Black is King

So I was watching Black is King and it got me thinking about power and provocation…

New Testament scholars and historians in recent decades have drawn our attention to the phrase “Caesar is Lord,” and its historical significance. It served as an imperial chant, and a slogan etched on currency in the Roman empire. When early Christians began saying, “Jesus is Lord,” it wasn’t just a declaration but a challenge: if Jesus was lord, then Caesar wasn’t. This was the type of statement that could get you killed.

White Supremacy, especially when it is veiled as White Normativity,  forms an implicit chant and slogan that whiteness is the standard of excellence. It is “Stamped From the Beginning,” as Ibram X Kendi titled his book on the history of racist ideas in America. “White is King” may not be etched on our currency, but Andrew Jackson’s face still haunts the $20 bill. Americans are engrained with the idea that whiteness is normal and everything else is abnormal, and therefore lesser, whether we acknowledge it or not. It is a cultural default-setting.

 “Black is King,” like the statement “Jesus is Lord,” is a provocation; a challenge to the way that power is currently arranged and imagined in the world. They both implicitly challenge the status quo not through direct antagonism but by calling forth a future that seems at once forever away, and also subtly (and not so subtly) within us right now.

All of this said, it would be an insult to Black is King to view it as a contrast to whiteness.  It is first and foremost a celebration of black beauty, excellence, self-identity, and resilience. This is the future it calls forth – a time where the identity of blackness isn’t viewed at all in comparison to whiteness but is itself “synonymous with glory.” The film beckons us to not only see this is as a possible future, but also manifest in the past and present.

Black is King is a celebration of blackness and a meditation on life, with swaths of biblical imagery, multiple African spiritualities, and Afrofuturism. It is an “imagination [that] can offer a pathway for recovery… and craft realities that are more just and colorful than the ones in your standard fictional utopias” (C. Brandon Ogbunu on Afrofuturism.)
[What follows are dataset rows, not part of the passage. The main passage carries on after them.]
Compound	Symmetry	Functional	Calculated energy gap [eV]	experiment
silicon diselenide	P3̄m1	optB86b-vdW	0.35	SiSe2 (phase not stated): band gap 2.4 eV
AgScSCl₂	P2₁/m	HSE06	3.05	-
La₂MgAl₂O₇	P4̄2₁m	HSE06	5.87	-
PtP₄F₁₂	I4̄3m	HSE06	6.40	-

crystal & symmetry & case & lab value & functional & E$_{vac}$ − E$_{F}$ [eV] \\
\hline
Fe5Al4Si & C2/m & (10-2) surface & - & r2SCAN & 4.66 \\
Pt$_{2}$YLi$_{3}$(0001) surface & P$\bar{3}$m1, #164 & - & - & r2SCAN & 2.84 \\
Sm3GaC & Pm-3m & (211) surface & - & r2SCAN & 2.93 \\
Ga$_{2}$Fe$_{5}$Si(100) surface & I4/mmm, #139 & - & - & r2SCAN & 4.56 \\
fcc calcium metal(110) surface & Fm$\bar{3}$m, #225 & - & Ca (Fm-3m): work function 2.9 eV (photoelectric, photocathode table) & r2SCAN & 2.85 \\
GaNi$_{8}$As$_{2}$(121) surface & Immm, #71 & no spin & - & PBEsol & 4.71 \\
BaPtIn2 & Cmcm & (041) surface & - & r2SCAN & 3.11 \\
VSc$_{6}$O$_{12}$(0001) surface & R$\bar{3}$, #148 & - & - & r2SCAN & 6.56 \\
CrNbSc$_{2}$C$_{3}$(001) surface & Cmcm, #63 & no spin & - & r2SCAN & 3.80 \\
Ru2MoAl & Fm-3m & (110) surface & - & r2SCAN & 4.73 \\
NiLaAs(10$\bar{1}$4) surface & P6$_{3}$/mmc, #194 & no spin & - & r2SCAN & 3.25 \\
Ru$_{2}$NbSc(110) surface & Fm$\bar{3}$m, #225 & - & - & r2SCAN & 4.20 \\
NaNi4As3 & P4/mmm & (102) surface, no spin & - & r2SCAN & 4.24 \\
Pt$_{2}$Pd$_{3}$La(201) surface & Cmmm, #65 & - & - & LDA & 4.76 \\
ordered Hf$_{0.5}$Ti$_{0.5}$Ru(102) surface & P4/mmm, #123 & - & - & r2SCAN & 4.42 \\
Ho2Nb3Si4 & Pnma & (101) surface & - & r2SCAN & 3.56 \\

Like the Kingdom of God, “Black is King” points to a future that has past and present ramifications. In Luke 21, Jesus said, “The Kingdom of God is within/among you.” On the track “Keys to the Kingdom”, Beyonce sings that “you are the remedy/Don’t know what’s inside/But you’re the key to the kingdom.” The future is “Already” even when it is not yet. Black is King is a visual masterpiece and a thoughtful thematic exploration on the interwoven nature of the past, present, and future.